Each calendar year, the Natural Gas Utility shall perform the necessary analysis for the issues identified in Section 3705.1 and provide plans for eliminating the ten worst performing segments due to low pressure or interruption problems. The Natural Gas Utility shall file the results with the Commission and a copy to OPC on an annual basis.
The Natural Gas Utility shall respond to all underground utility locate requests and locate their facilities in accordance with the damage prevention laws established within the District of Columbia and the U.S. Department of Transportation. The Natural Gas Utility shall maintain an accurate count of all locate requests, responses to locate requests, number of gas main and service lines inaccurately marked which resulted in damages (e.g., hits per 1,000 locates) or construction delays, number of locations which the Natural Gas Utility failed to mark as required by the damage prevention rules, number of calls not made for One Call ticket numbers by excavator(s), reports of incidents to underground utilities, damages caused by excavators or third party to gas underground facilities, third party responsible for the damage, and the root cause(s) of the damage. An annual report shall be filed with the Commission and a copy to OPC in the QSSPR no later than February 15 of the following year.
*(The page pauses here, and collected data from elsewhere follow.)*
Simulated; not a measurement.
{"formula": "AgSeO4", "space_group": "Pnma", "property": "altermagnetism and spin splitting", "method": {"name": "r²SCAN", "program": "dft", "known_error": "Its classing of a given order agreed with a second analysis for all 137 antiferromagnets in our tests, and r²SCAN overstated the largest splitting by 40% in the one metal that we set against photoemission (Yang et al., arXiv:2405.12575)."}, "notes": ["In the calculated order, spins are opposed in all of the Ag–Ag pairs at 3.69 Å and in none at 5.27 Å. The real crystal's pattern can be another.", "The remaining notes are on the crystal's structure and ground state.", "r²SCAN can choose the wrong magnetic order, or give one to a crystal that really has none."], "caution": "The crystal's structure or ground state is in some doubt; see the notes after the results.", "structure": {"cell": {"a": 9.139, "b": 7.383, "c": 5.261}, "sites": [["Ag", "4a", 0, 0, 0], ["Se", "4c", 0.1892, 0.25, 0.4499], ["O", "4c", 0.1296, 0.25, 0.7395], ["O", "4c", 0.3762, 0.25, 0.4394], ["O", "8d", 0.1454, 0.0603, 0.3023]], "relaxed_in": "r²SCAN", "starting_structure": "a guess, made by putting other elements into another crystal's structure, and relaxing or resizing it with learned potentials"}, "values": {"is_altermagnet": true, "largest_spin_moment_within_a_sphere_μB": 0.41, "wave_type": "d", "mean_splitting_in_the_top_1_eV_of_filled_states_eV": 0.023, "mean_splitting_in_the_bottom_1_eV_of_empty_states_eV": 0.007, "largest_splitting_in_those_filled_states_eV": 0.184, "is_clearly_below_other_sorts_of_order": true, "best_other_order_less_best_altermagnet_meV_per_magnetic_atom": 11}, "ground_state": {"method": "r²SCAN", "program": "dft", "energy_above_hull_meV_per_atom": 20, "magnetic_order": "antiferromagnetic"}, "notes_on_the_results": {"notes": ["It is an altermagnet, of d-wave type. No translation or inversion takes one spin's atoms to the other's, but a twofold screw rotation does. So the two spins' bands are split, with a sign that changes across two surfaces through Γ. Of the orders that were searched, the best that isn't an altermagnet lies 15 meV per Ag higher. An order that alternates from cell to cell is no altermagnet. For each of the 7 distinct ways to double the cell, the one that is most like this order was also run, with no atom moved from this order's own relaxed structure. The lowest of those, which alternates across the (001) planes, lies 11 meV per Ag higher. The energy that is given for the best other order counts the lowest of the doubled cells too.", "The splittings leave out spin–orbit coupling, and are between each band and the same band of the other spin at its k-point. A mean splitting is over a mesh of 251 k-points that is skewed to keep off the planes where symmetry allows no splitting. The largest splitting found in the top 1 eV of the filled states is 0.18 eV, between −0.25 and −0.06 eV from the valence top, at a point near k = (0.27, 0.23, 0.02). Bands are paired in order of energy, which understates a splitting where they cross. Here k is in the reciprocal axes of the conventional cell.", "The remaining notes are on the crystal's structure and ground state.", "Learned potentials relaxed some other structures of this formula and put them higher, and DFT didn't calculate them, so one may still be lower.", "Without a U, the gap in r²SCAN of a compound with moments on an open d shell can be several times too narrow."]}, "run_times": {"this_property": ["r²SCAN single point with band energies (24 atoms, 128 k-points, bands at 125 k-points, spin-polarised): 41 s on 16 vCPUs (AMD EPYC).", "r²SCAN single point, 8 runs (spin-polarised): from 20 s (24 atoms, 64 k-points) to 50 s (48 atoms, 32 k-points) on 16 vCPUs (AMD EPYC), summing to 3.9 min.", "Together these used 73 vCPU-minutes."]}}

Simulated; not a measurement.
{"formula": "Ti6AuC4", "space_group": "Cmcm", "property": "Bader charges", "method": {"name": "r²SCAN, with Bader's analysis of the density", "program": "our DFT code", "known_error": "In our tests on over 100 crystals, our DFT code's and VASP's mean charges of an element differed by 0.01 e in the median, and by about 0.3 e at most, in perchlorates, where our DFT code's match a calculation with all the electrons."}, "notes": ["Sites are numbered by element in the order of the structure's list, and are given only where an element's atoms differ by 0.05 e or more.", "A Bader charge is not an oxidation state: in a salt it's usually smaller, and in an alloy it also counts how the atoms share the space.", "Our own script averages the atoms' charges, and gives any maximum of the density on a bond between two like atoms of a non-metal or metalloid to those atoms.", "Electrons between the atoms, as in an electride, count as an atom's unless the density has a maximum there.", "The values leave out spin–orbit coupling."], "structure": {"cell": {"a": 3.117, "b": 10.423, "c": 16.495}, "sites": [["Ti", "4a", 0, 0, 0], ["Ti", "4c", 0, 0.1395, 0.25], ["Ti", "8f", 0, 0.2752, 0.5762], ["Ti", "8f", 0, 0.4651, 0.1462], ["Au", "4c", 0, 0.8372, 0.25], ["C", "8f", 0, 0.0913, 0.1208], ["C", "8f", 0, 0.3611, 0.0394]], "relaxed_in": "r²SCAN", "starting_structure": "a calculated one from the Alexandria database"}, "values": {"mean_charges_e": {"Ti": 1.61, "Au": -1.85, "C": -1.95}, "charges_of_unlike_sites_e": {"Ti1": 1.74, "Ti2": 1.26, "Ti3": 1.74, "Ti4": 1.58, "C1": -1.97, "C2": -1.92}, "mean_basin_volumes_Å3": {"Ti": 9.2, "Au": 25.5, "C": 13.4}}, "ground_state": {"method": "r²SCAN", "program": "our DFT code", "energy_above_hull_meV_per_atom": 22, "magnetic_order": "none"}, "run_times": {"this_property": ["Our DFT code, r²SCAN single point with Bader charges (22 atoms, 441 k-points): 23 s on 16 vCPUs (AMD EPYC)."]}}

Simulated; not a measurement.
{"formula": "YHf3Ru4", "space_group": "R-3m", "property": "Bader charges", "method": {"name": "r²SCAN, with Bader's analysis of the density", "program": "our DFT code", "known_error": "In our tests on over 100 crystals, our DFT code's and VASP's mean charges of an element differed by 0.01 e in the median, and by about 0.3 e at most, in perchlorates, where our DFT code's match a calculation with all the electrons."}, "notes": ["Sites are numbered by element in the order of the structure's list, and are given only where an element's atoms differ by 0.05 e or more.", "A Bader charge is not an oxidation state: in a salt it's usually smaller, and in an alloy it also counts how the atoms share the space.", "Our own script averages the atoms' charges, and gives any maximum of the density on a bond between two like atoms of a non-metal or metalloid to those atoms.", "Electrons between the atoms, as in an electride, count as an atom's unless the density has a maximum there.", "The values leave out spin–orbit coupling."], "structure": {"cell": {"a": 4.616, "c": 22.723}, "sites": [["Y", "3a", 0, 0, 0], ["Hf", "3b", 0, 0, 0.5], ["Hf", "6c", 0, 0, 0.2485], ["Ru", "6c", 0, 0, 0.128], ["Ru", "6c", 0, 0, 0.3787]], "relaxed_in": "r²SCAN", "starting_structure": "a calculated one from the Alexandria database"}, "values": {"mean_charges_e": {"Y": 1.54, "Hf": 1.55, "Ru": -1.55}, "charges_of_unlike_sites_e": {"Ru1": -1.5, "Ru2": -1.6}, "mean_basin_volumes_Å3": {"Y": 13.1, "Hf": 13.3, "Ru": 21.7}}, "ground_state": {"method": "r²SCAN", "program": "our DFT code", "energy_above_hull_meV_per_atom": 21, "magnetic_order": "none"}, "run_times": {"this_property": ["Our DFT code, r²SCAN single point with Bader charges (8 atoms, 784 k-points): 32 s on 4 vCPUs (AMD EPYC)."]}}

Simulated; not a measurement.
{"series": "Adsorption of PH3 on H-ended Si", "what_changes": "the face", "about": "These values are gathered from the members' own records, and the series may have further members that aren't given here. A pair of members is compared in the methods that have both. The methods disagree on it if two put it in opposite orders, each by more than any stated margin, and it's otherwise too close to tell if one is within that margin. Signs are counted likewise. A percentage is null where the mean size is within the margin. Agreement between methods doesn't show that they're right.", "quantities": [{"quantity": "adsorption energy, in eV", "methods_and_checks": ["Plane-wave PAW DFT, with one adsorbate in a periodic slab's cell. A learned potential proposed the poses, r²SCAN+rVV10 relaxed the best, and the other functionals took its lowest structure, which they relaxed again on metals and left as it was elsewhere, so another form may be lower in them. Each value is for the lowest structure found in which the adsorbate stays whole, counted from the clean slab and the free adsorbate, and is negative for binding. A member that reacted in every start has no such value, and is missing. Reactions weren't searched for and no barrier was calculated, so a member with no remark on a lower product may be only metastable too. Members can also differ in their cell, as each one's coverage shows, and unlike surfaces in their slab's thickness and in how fully they're ended."], "members": [{"member": "Si(100)-(2×1), with one H on each dimer atom", "note": "0.8 per nm²; no bond to the surface; its class is unchecked against measurements", "r²SCAN+rVV10": -0.2, "rev-vdW-DF2": -0.21, "RPBE-D3": -0.17, "HSE06-D3": -0.32, "ωB97M-V": -0.29}, {"member": "Si(110), with one H on each top Si atom", "note": "0.8 per nm²; no bond to the surface; its class is unchecked against measurements", "r²SCAN+rVV10": -0.14, "rev-vdW-DF2": -0.15, "RPBE-D3": -0.14, "HSE06-D3": -0.2, "ωB97M-V": -0.18}, {"member": "Si(111), with one H on each top Si atom", "note": "0.9 per nm²; no bond to the surface; its class is unchecked against measurements", "r²SCAN+rVV10": -0.12, "rev-vdW-DF2": -0.14, "RPBE-D3": -0.14, "HSE06-D3": -0.2, "ωB97M-V": -0.16}], "agreement": {"margin": 0.05, "all methods": {"on_each_member's_sign": {"agree": 3, "disagree": 0}, "on_each_pair's_order": {"agree": 0, "disagree": 0, "too_close_to_tell": 3}}, "rev-vdW-DF2 against r²SCAN+rVV10": {"on_each_member's_sign": {"agree": 3, "disagree": 0}, "on_each_pair's_order": {"agree": 2, "disagree": 0, "too_close_to_tell": 1}, "mean_difference": -0.0133, "mean_absolute_difference_as_percent_of_the_mean_size": 8.7, "mean_absolute_difference_in_changes_between_members_as_percent_of_their_mean_size": 12.5}, "RPBE-D3 against r²SCAN+rVV10": {"on_each_member's_sign": {"agree": 3, "disagree": 0}, "on_each_pair's_order": {"agree": 0, "disagree": 0, "too_close_to_tell": 3}, "mean_difference": 0.00333, "mean_absolute_difference_as_percent_of_the_mean_size": 10.9, "mean_absolute_difference_in_changes_between_members_as_percent_of_their_mean_size": 62.5}, "HSE06-D3 against r²SCAN+rVV10": {"on_each_member's_sign": {"agree": 3, "disagree": 0}, "on_each_pair's_order": {"agree": 2, "disagree": 0, "too_close_to_tell": 1}, "mean_difference": -0.0867, "mean_absolute_difference_as_percent_of_the_mean_size": 56.5, "mean_absolute_difference_in_changes_between_members_as_percent_of_their_mean_size": 75.0}, "ωB97M-V against r²SCAN+rVV10": {"on_each_member's_sign": {"agree": 3, "disagree": 0}, "on_each_pair's_order": {"agree": 2, "disagree": 0, "too_close_to_tell": 1}, "mean_difference": -0.0567, "mean_absolute_difference_as_percent_of_the_mean_size": 37.0, "mean_absolute_difference_in_changes_between_members_as_percent_of_their_mean_size": 62.5}}}]}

The Natural Gas Utility shall monitor high volume condensate drips on its low-pressure distribution network to minimize service continuity disruption. In no case shall a natural gas customer outage caused by condensate accumulation affect more than five percent (5%) of the low-pressure customers during two consecutive winter periods. The Natural Gas Utility shall prepare a remediation plan within one hundred twenty (120) days of exceeding the five percent (5%) standard of service interruption, for the approval of the Commission, and provide a target date for completion of the recommended repair to the low-pressure piping network. The Natural Gas Utility shall file the results with the Commission and a copy to OPC on an annual basis in the QSSPR.
The standard in Subsection 3705.4 may be changed or modified by the Commission, at a later date, based on a study of trends in service interruptions.
The Natural Gas Utility shall measure annually its Lost Time Accident Rate as reported in the Occupational Safety and Health Administration ("OSHA") 300 Log Summary of Occupational Injuries and Illnesses. The Natural Gas Utility shall file the results with the Commission and a copy to OPC on an annual basis in the QSSPR.